There is no reasonable construction of the statute which supports the contention of the appellants. The meaning of the word “ depositors,” as it is employed in the statute, is a somewhat restricted one. State Savings Bank v. Foster, 118 Mich. 268 (76 N. W. 499, 42 L. R. A. 404). A surplus is not only required by the law to be created, it is recognized, after its creation, in the directions concerning the deposits which the bank may make (section 6116), and in the limitation of loans which may be made by the bank (section 6141), as a part of the working capital of the bank. The statute liability of a stockholder “for the benefit of the depositors in said bank ” is not that of a surety. Foster v. Bow, 120 Mich. 1 (79 N. W. 696, 77 Am. St. Rep. 565). It is created for the benefit of depositors only, and is in addition to the benefit to be derived by them from the ordinary assets of the bank. It cannot be presumed that this liability was created to protect the surplus, or that the word “ depositors ” is employed in the statute with other than its ordinary meaning in the busi*604ness of banking. The court below was right in so deciding.

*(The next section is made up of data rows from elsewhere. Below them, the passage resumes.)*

According to rMS-RPBEl, a Tl atom occupying an In lattice site (TlIn) in tetragonal Sr2Pt4Zn3In [P-4m2, no. 115] (substitution level 1/4) (remark: doubtful: it includes the strain energy of another functional's geometry) has a substitution energy of 0.8 eV.
At the LDA level, a Cd atom occupying a Tl lattice site (CdTl) in rhombohedral KTlI2 [R-3m, no. 166] (substitution level 1/7) shows a total spin magnetic moment of the cell of 1 Bohr magnetons and a largest single-site spin moment (m_max) of 0.636 Bohr magnetons.
According to r2SCAN, Ta substituting for Os in Li2NbOsO6 [R-3] (1 in 4) (remark: not the ground state) has a length of lattice vector a of 5.133 Å, a unit cell dimension c of 13.65 Å, a mean distance between the dopant and its 6 nearest neighbours of 1.976 Å and a volume change per atom of 0.668 %.
At the r2SCAN level, tetragonal IrGa4Al [I4/mcm, no. 140] shows a D(E) averaged from about 0.4 eV below to about 0.4 eV above EF of 0.349 states/eV per atom.
According to GAM, VFe2SnPb2 [Amm2] (remark: doubtful: it includes the strain energy of another functional's geometry) has an enthalpy of mixing ΔH_mix from the Cmmm end members VFe2Sn3 and VFe2Pb3 of 2.287 meV/atom.
According to r²SCAN+D4, a neutral Ga vacancy defect (VGa) (site 1 of 2) in tetragonal InGa2P3 [P-4m2, no. 115] (24 atoms/cell) (remark: doubtful: a missing or small moment may come from starting with too little spin, or none) has a calculated largest energy gap near the Fermi level of 1.397 eV.
At the HSE06 level, Hf4Zr4Mo3WIr4 [P-43m] shows a V/N of 18 Å^3/atom.
According to PBEsol, orthorhombic W2TiHf2N5 [Imm2, no. 44] has a calculated band gap of 0.0 eV.
According to PBEsol, a (110) film of GaN (approximately 8 Å thick, with Sc on the outermost Ga sites) has an electron affinity (EA) of 2.5 eV.
According to LDA, a neutral Ar interstitial defect (Ar_i) in trigonal Pb2GeBr6 [P-31m, no. 162] (27-atom supercell, elemental reference states) (remark: doubtful: it includes the strain energy of another functional's geometry) has an E_form of 0.6 eV.
At the HISS+SOC level, a sheet of monoclinic ordered GaSe0.75S0.25 [C2/m, no. 12] (2 layers thick) shows a calculated Eg^dir of 2.786 eV and a harmonic average of the effective mass of holes over crystal directions of 5.884 m_e.
According to PET-OMat-S+D3(BJ) (machine-learned potential), a (001)-oriented surface of orthorhombic CuPdBiSe3 [P2_12_12_1, no. 19] (d_slab = 20.0 Å) has a surface formation energy of 0.5 J m⁻².
According to r2SCAN, a (110)-oriented surface of tetragonal BaYIn2 [P4/mmm, no. 123] (d_slab = 8.3 Å) has a D(E) averaged from about 0.2 eV below to about 0.2 eV above EF of 0.556 states/eV per atom.
At the r²SCAN+SOC level, a Hf atom occupying a Mo lattice site (HfMo) (site 1 of 2) in hexagonal MoN [P6_3/mmc, no. 194] (substitution level 1/36) shows a D(E) averaged from about 0.4 eV below to about 0.4 eV above EF of 0.383 states/eV per atom.
At the PET-MAD-S 1.6 (machine-learned potential) level, a Sn atom occupying an Al lattice site (SnAl) in rhombohedral Hf2WAl3 [R-3m, no. 166] (substitution level 1/12) shows a substitution energy of 0.9 eV.
According to PBEsol, a (11-20)-oriented surface of hexagonal SrHgPb [P6_3mc, no. 186] (d_slab = 5.0 Å) has a surface formation energy of 0.7 J m⁻².
According to r2SCAN, a neutral Sb vacancy defect (VSb) (site 2 of 4) in trigonal In3AsSb2 [P3m1, no. 156] (36 atoms/cell) has a mean outward displacement of first-shell atoms from the defect site of -0.369 Å and a largest displacement of a host atom of 0.582 Å.
At the HSE12 level, a Co atom occupying a Pt lattice site (CoPt) (site 2 of 2) in tetragonal FePt3 [P4/mmm, no. 123] (substitution level 1/24) (remark: doubtful) shows a total spin magnetic moment of the cell of 4.635 Bohr magnetons.
According to HSE06, a neutral N-on-C antisite in Zr7C2N5 [C2/m] (42-atom cell, from the pure elements) (remark: doubtful: it includes the strain energy of another functional's geometry) has an E_form of -1.7 eV.
According to HSE06, trigonal K2CuCoH6 [P-3m1, no. 164] has a calculated Eg^dir of 2.742 eV.
At the PBEsol level, hexagonal Hf6MnP2 [P-62m, no. 189] shows a density ρ of 12.52 g/cm^3, an average nearest-neighbour interatomic distance of 2.660 Å, a length of lattice vector a of 7.225 Å, a unit cell dimension c of 3.484 Å and a mean interatomic distance between phosphorus and its 9 nearest neighbouring atoms of 2.775 Å.
According to LDA, trigonal MnFe2Co4Pd2 [P3m1, no. 156] has a D(E) averaged from about 0.4 eV below to about 0.4 eV above EF of 1.263 states/eV per atom, a spin polarization near the Fermi level of -38.97 % and a largest single-site spin moment (m_max) of 2.959 Bohr magnetons.
At the HSE06 level, the (010) surface of InPd4Sb3 [Imm2] (16.8 Å film) shows a work function φ of 5.0 eV.
According to MVS, orthorhombic Ti4BN2 [Cmcm, no. 63] has a D(E) averaged from about 0.4 eV below to about 0.4 eV above EF of 0.434 states/eV per atom.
First-principles data

1. zincblende SiGe, pair made of the Si vacancy and a H interstitial defect, alloy with ordered site occupancies, energetically preferred defect structure taken separately for each charge: DD-r2SCAN (remark: the spin is unsure; not checked against measurements) ΔV_rel (q = -1, EF = EV) -5.9 Å^3, V_rel (q = -1, EF = CBM) -3.3 Å^3, rate of change of the formation energy with equibiaxial tensile strain in (001), charge -1, Fermi level at the top of the valence band 42 meV/%, strain sensitivity of the defect formation energy under [110] uniaxial tensile stress, signed minimum over orientations (q = -1, Fermi level at VBM) -5 meV/%, max. dE_f/dε over orientations (uniaxial stress ∥ [110], tensile ε > 0, q = -1, EF = E_VBM) 45 meV/%
2. bare RuAl(110) surface, Cl atom (bonded to Mo, and to 2 Ru of the surface; one of 2 alike) of intact adsorbed MoOCl4, coverage = 1.00/nm2: RPBE ΔSCF on r2SCAN+rVV10 geometries (remark: not checked against measurements; at best metastable, as a reacted form is lower) Cl 2p3/2 binding energy shift relative to Cl bonded to Mo in gas-phase MoOCl4 (work function of the adsorbate-free surface added) -2.20 eV
3. zincblende AlAs (space group F-43m), Co-on-Al substitution, total magnetic moment 2 μB for q = 0 and 3 μB for q = -1: hybrid DFT (HSE06) (remark: such energies were too low in their lab check) classical (Franck-Condon) emission energy for radiative electron capture at charge 0 1.72 eV, vertical photoionization energy for hole emission from charge state 0 0.37 eV
4. gaseous Ni(CO)3(thf), name: tricarbonyl(tetrahydrofuran)nickel: ωB97M-V//ωB97X-D3(BJ) cation relaxation energy (E_relaxed − E_neutral geometry) -0.79 eV
5. the reaction CH2NH* → CHNH* + H* on Si-terminated hexagonal MoSi2(10-11): optB88-vdW//rev-vdW-DF2 (remark: not checked against measurements) energy of reaction with all species adsorbed separately -0.06 eV
6. threefold-coordinated C atom (Si_3≡C•) near the interface of SiO2 on polar 4H-SiC faces, 0.8 Å into the 4H-SiC from interface 2, the C face, (000-1), of 4H-SiC against SiO2, total charge 0, reaction: C• + NH3 → C-NH2 + H: hybrid DFT (HSE06) (remark: one path at one site in one model; not checked against measurements) energy barrier from the initial state to the transition state 3.43 eV, Ea,rev 1.09 eV, ΔE = E_final − E_initial 2.33 eV
7. a shorted capacitor of tetragonal (P4mm) KNbO3 (001) between Ag(001) electrodes, 17 cation planes thick, ending in NbO2, fcc Ag strained to fit the film, abrupt single-domain model, polarity named as it started: LDA on r2SCAN+rVV10 geometries (remark: not checked against measurements; the film lost most of its polarization as it relaxed; sensitive to the k-mesh; carriers spilled into the film in r2SCAN+rVV10, so barriers and fields reflect a pinned band edge, not the interface; rough, as the potential in the film isn't linear) Ez in the film (+z along the out-of-plane polarization) 0.1 MV/cm
8. InGaZnO4 (space group P2/m), Sb-on-Ga substitution, no cation disorder, net spin moment per supercell 1 μB in charge state +1 and 0 μB in charge state 0: hybrid DFT (HSE06) (remark: one charge is never the lowest (negative U); such barriers missed their lab check, and real ones can be far lower) classical electron trapping barrier from configuration-coordinate potential energy curves, defect charge +1 before capture 0.06 eV, Marcus barrier for electron capture in charge state +1 0.06 eV, classical hole-capture energy barrier from the crossing of the configuration-coordinate curves, initial charge 0 0.47 eV, ΔEb for h⁺ capture (Marcus), initial charge state 0 0.55 eV
9. β-Si3N4, pair made of a P-on-Si substitution and the N vacancy, charge -3, spin 1/2, on the N site with 3 Si at a mean 1.74 Å, about Cs symmetry, nucleus: Si with 4 N at 1.63 to 1.78 Å, 4.07 Å from the atom with the most spin: hybrid DFT (HSE06) (remark: its atoms moved far from the named sites; the isotropic part lacks core polarization) isotropic hyperfine constant a(²⁹Si) -23.8 MHz, ²⁹Si dipolar hyperfine coupling T (A∥ = a_iso + 2T) -2.43 MHz
10. diamond cubic Si (space group Fd-3m), substitutional Sn atom, Δμi = 0 for all elements, relative to the elemental phases: hybrid DFT (HSE06) (remark: not checked against measurements) formation energy with the Fermi level at midgap 0.64 eV, most stable charge state with the Fermi level at midgap 0.00 e, defect formation energy of the 0 charge state for EF at the valence band edge 0.64 eV
11. Si-O bond-breaking step in wet etching of low-k OSG (modeled by the Si(CH3)3-OH cluster) by aqueous F⁻, microsolvated by 3 extra waters, 1 mol/L etchant, associative route: r2SCAN-D4/SMD//B3LYP-D4 (remark: this method missed its lab check) ΔG(separated reactants → reactant complex) at 25 °C 21.6 kJ/mol, G(TS1) − G(separated reactants) for Si–F formation at 25 °C 87.1 kJ/mol, free energy of the adduct intermediate relative to the isolated reactants at 25 °C 70.1 kJ/mol, ΔG of TS2 vs. separated reactants (Si–O cleavage, 25 °C) 89.2 kJ/mol, Gibbs free energy of the product complex relative to the separated reactants at 25 °C 65.6 kJ/mol
12. T-phase (P4mm) BaTiO3 (001) layer between two grounded Pt (001) contacts, film: 16 cation layers, terminations: TiO2 (bottom) and BaO (top), electrodes: fcc Pt strained to the film, model: abrupt single-domain, polarization: up, spontaneously reversed from down: HSE06 band edges on the r2SCAN+rVV10 line-up (remark: this method missed its lab check) electron injection barrier at the electrode from which the polarization points away 0.81 eV, electron injection barrier at the electrode to which the polarization points 1.46 eV, EF − EV at the interface that the polarisation points away from 2.54 eV, hole barrier Φh at the interface with positive bound polarization charge 1.89 eV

PBEsol gives a single pseudomorphic atomic layer of Pd on Ru(0001) (remark: the added element's arrangement is assumed) a work function of 5.16 eV.
ωB97X-D3(BJ) predicts that gaseous WH2Cl4⁻ (doublet, anion of: tetrachlorodihydridotungsten) has a largest Cl-W-H angle of 139 degrees and a H-W-H angle of 59 degrees.
rev-vdW-DF2//r²SCAN+rVV10 predicts that the reaction N (adatom) + As (top layer) → N (top layer) + As (adatom) (an adatom's exchange into the top layer) on clean AlAs(110) (1.36 nm² cell) (remark: not checked against measurements; a lower path may exist) has an activation barrier of 0.22 eV and a reverse barrier of 1.38 eV.
r²SCAN+rVV10 predicts that the reaction MoOCl4 → MoOCl3* + Cl* (dissociative adsorption) on bare Ir(111) (1.02 nm² cell) (remark: the saddle covers only a later part of the step) has a zero-point correction to the activation barrier (from the start of the path) of -0.01 eV and a zero-point correction to the transition-state energy (relative to the separated reactants) of 0.01 eV.
HSE06 on r²SCAN geometries gives a Zn atom (bonded to 4 O; 3.62 Å from the defect) at interstitial H (charge -1; as a hydroxyl; nearest metals Ga at 2.4 Å, In at 2.5 Å, Zn at 2.6 Å, In at 2.7 Å and Zn at 2.7 Å) in a-InGaZnO₄ cooled at a rate of 270 × 10¹² K/s (remark: such values missed their lab check; a learned potential made the glass; it may ionize in a larger cell; metals trap two of the electrons, and in HSE06 such forms are almost never as stable as charge +1; includes a lasting rearrangement of the glass) a quadrupole coupling C_Q of ⁶⁷Zn of -24.9 MHz.
optB88-vdW//r²SCAN+rVV10 gives the reaction O-H* + HfCp(NMe2)3 → O-Hf(C5H5)(NMe2)2* + HNMe2 (HfCp(NMe2)3 = (cyclopentadienyl)tris(dimethylamido)hafnium) at a full inhibitor layer of acetic acid (bound by AcOH + OH* → C2H3O2* + H2O; 3.4 per nm²) on amorphous SiO2 with 4.1 OH per nm² (1.45 nm² cell) (remark: not checked against measurements; one patch of a glass that a learned potential made; the slab has a lower form) a reaction energy (from the separated reactants to the adsorbed products) of -0.45 eV and a reaction energy (from the separated reactants to the separated products) of -0.47 eV.
r2SCAN gives an added N atom (bonded to 1 N at 1.38 Å, 2 Ti at 1.99 to 2.04 Å and 1 Hf at 2.28 Å; 1.2 Å outside the electrode's outer plane) at interstitial N (1.2 Å outside the electrode's outer plane) in a stack of TiN(001)/amorphous HfO₂/TiN(001) with an excess of 5.2 O atoms nm⁻² (remark: one small model of the interface; the stack has a lower, rebuilt form; includes a wider rearrangement of the stack) a Bader charge of N (ground state) of -0.92 e.
r²SCAN+rVV10 predicts that the removal of one surface atom as GeF(g) on initially bare Si0.5Ge0.5(100), with buckled dimers (p(2×2)), after adsorbing 16.3 F per nm² (1.23 nm² cell) (remark: not checked against measurements; a rebuilt layer, which a real surface needn't reach; an upper bound; one random arrangement of the alloy) has a removal energy (at the easiest site found, with any ligands taken from the surface) of 3.36 eV.
r²SCAN+rVV10 gives an unsupported (010) nanosheet comprising 6 cationic layers of orthorhombic Pca21-ZrO₂ (polar axis c, with 2 NH3 taken up on each face per 27 Å² cell) (remark: not checked against measurements) a mean bond length of O bound to 4 cations (at the surface) of 2.20 Å, a mean Bader charge of O bound to 4 cations (at the surface) of -1.35 e, a mean bond length of OH bound to 2 cations (at the surface) of 2.18 Å and a mean Bader charge of OH bound to 2 cations (at the surface) of -0.73 e.
HSE06 predicts that Ag on Si's site in diamond cubic Si in Fd-3m (net spin 1 μB at charge 0 and 2 μB at charge -1) (remark: the spin is unsure; such energies were too low in their lab check) has a vertical emission energy if radiative (electron capture at charge 0) of 0.36 eV, a vertical photoionization energy (electron release from charge -1) of 0.56 eV, a vertical emission energy if radiative (hole capture at charge -1) of 0.58 eV and a vertical photoionization energy (hole release from charge 0) of 0.78 eV.
r2SCAN gives BaAg5 in P6/mmm (r2SCAN structure) a mean Fermi velocity of 7.81 ×10⁵ m/s.
PBE0-D3(BJ)//ωB97X-D3(BJ) predicts that the gas-phase dissociative ionization e⁻ + GaMe2(O2CH) → GaMe(O2CH)⁺ + CH3 + 2 e⁻ (remark: not checked against measurements) has a thermochemical threshold energy at 0 K of 9.93 eV.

The court was in error in requiring interest to be paid from the day when the bank was closed. Counsel for the receiver have not in the brief attempted to sustain the decree in this respect. The stockholders, with respect to the liability now asserted, were not in default when the bank was closed, and it is only upon the theory of a default in paying what was due and payable that interest may be exacted. Interest should be computed from the time when it was determined by the court that it was necessary to enforce the stockholders’ liability.

The decree will be so modified as to require interest to be computed from April 29, 1908. In all other respects it is affirmed, with costs to complainant.

Hooker, Moore, McAlvay, and Brooke, JJ., concurred.